Problem requirements:
Once the line with "When ZrNbN2 (P-6m2)" is found in the entries below, print it and each following line exactly, stopping after the line with "tetragonal ZnHg4S5 [I-4m2]"; print nothing else.

════════════════

DFT results

We ran PBE on FeNiSi2 (P21) (+2% uniaxial strain along [100]) and found that its volume per atom is 11.2 Å^3/atom.

As measured, BaClF (P4/nmm) has a volume of 23.56 Å³/atom (diffraction). When matlockite-type BaClF is calculated with PW91, the volume per atom is 23.9 Å^3/atom.

We ran PBE+D3(BJ) on B3In2N4P (#160) and found that its volume per atom is 10.2 Å^3/atom.

We ran PBE+D3(BJ) on CaH4Pb (#31) and found that its volume per atom is 12.8 Å^3/atom.

We ran PBE on Hf2Si2SeS (P4mm) (+0.5% uniaxial strain along [001]) and found that its volume per atom is 17.7 Å^3/atom.

When ZrNbN2 (P-6m2) is calculated with PBE, the volume per atom is 11.4 Å^3/atom.

We ran SevenNet-l3i5 (machine-learned potential) on InN4Sc3 (#12) and found that its volume per atom is 11.9 Å^3/atom.

When HfN4NbZr2 (#160) (-1.5% uniaxial deformation along [0001]) is calculated with MACE-MPA-0 (machine-learned potential), the volume per atom is 11.7 Å^3/atom.

When LaY (#156) is calculated with r2SCAN, the volume per atom is 35.2 Å^3/atom.

We ran PET-MAD-S 1.6 (machine-learned potential) on Sn2HgSeTe2 (P-3m1) (-0.5% biaxial strain in the (0001) plane) and found that its volume per atom is 29.2 Å^3/atom.

When Ba2HfO6Zr (#123) is calculated with PBEsol, the volume per atom is 14.5 Å^3/atom.

We ran r2SCAN on CaCdGeP2 (P63mc) (+2% uniaxial strain along [11-20]) and found that its volume per atom is 23.5 Å^3/atom.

trigonal NbGaC2 [P-3m1] / PET-OMAD-S (machine-learned potential) (remark: without LO-TO splitting) / highest zone-center phonon frequency 668 cm⁻¹
tetragonal Hf3Si5C8 [P-4] / PET-OMAD-S (machine-learned potential) (remark: without LO-TO splitting) / highest zone-center phonon frequency 788 cm⁻¹
tetragonal ZnHg4S5 [I-4m2] / Stillinger-Weber (force field) (remark: without LO-TO splitting) / highest zone-center phonon frequency 430 cm⁻¹
trigonal WSSe [P-3m1], uniaxial ε_[1-100] = +2.4%, ε⊥ = 0 / PBE+D3(BJ) (remark: without LO-TO splitting) / highest zone-center phonon frequency 417 cm⁻¹ [measured: WSSe (Janus 2H-type monolayer, P3m1): highest zone-centre phonon = 423 cm⁻¹ (monolayer, 10 K, Raman)]
zinc-blende SiGe / PET-OMAD-S (machine-learned potential) (remark: without LO-TO splitting) / highest zone-center phonon frequency 402 cm⁻¹ [measured: Si0.5Ge0.5 (diamond-type random alloy, Fd-3m): highest zone-centre phonon = 490 cm⁻¹ (film, 300 K, Raman scattering)]
Pd2HgAg [C2/m] / PET-OMat-S (machine-learned potential) (remark: without LO-TO splitting) / highest zone-center phonon frequency 183 cm⁻¹
monoclinic Cd2Hg6S7Se [Cm] / PET-OMAD-S (machine-learned potential) (remark: without LO-TO splitting) / highest zone-center phonon frequency 285 cm⁻¹
trigonal GeTi3O8 [P312], -3% [0001] uniaxial strain / GFN1-xTB (tight binding) (remark: without LO-TO splitting) / highest zone-center phonon frequency 928 cm⁻¹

════════════════

Task output:
When ZrNbN2 (P-6m2) is calculated with PBE, the volume per atom is 11.4 Å^3/atom.

We ran SevenNet-l3i5 (machine-learned potential) on InN4Sc3 (#12) and found that its volume per atom is 11.9 Å^3/atom.

When HfN4NbZr2 (#160) (-1.5% uniaxial deformation along [0001]) is calculated with MACE-MPA-0 (machine-learned potential), the volume per atom is 11.7 Å^3/atom.

When LaY (#156) is calculated with r2SCAN, the volume per atom is 35.2 Å^3/atom.

We ran PET-MAD-S 1.6 (machine-learned potential) on Sn2HgSeTe2 (P-3m1) (-0.5% biaxial strain in the (0001) plane) and found that its volume per atom is 29.2 Å^3/atom.

When Ba2HfO6Zr (#123) is calculated with PBEsol, the volume per atom is 14.5 Å^3/atom.

We ran r2SCAN on CaCdGeP2 (P63mc) (+2% uniaxial strain along [11-20]) and found that its volume per atom is 23.5 Å^3/atom.

trigonal NbGaC2 [P-3m1] / PET-OMAD-S (machine-learned potential) (remark: without LO-TO splitting) / highest zone-center phonon frequency 668 cm⁻¹
tetragonal Hf3Si5C8 [P-4] / PET-OMAD-S (machine-learned potential) (remark: without LO-TO splitting) / highest zone-center phonon frequency 788 cm⁻¹
tetragonal ZnHg4S5 [I-4m2] / Stillinger-Weber (force field) (remark: without LO-TO splitting) / highest zone-center phonon frequency 430 cm⁻¹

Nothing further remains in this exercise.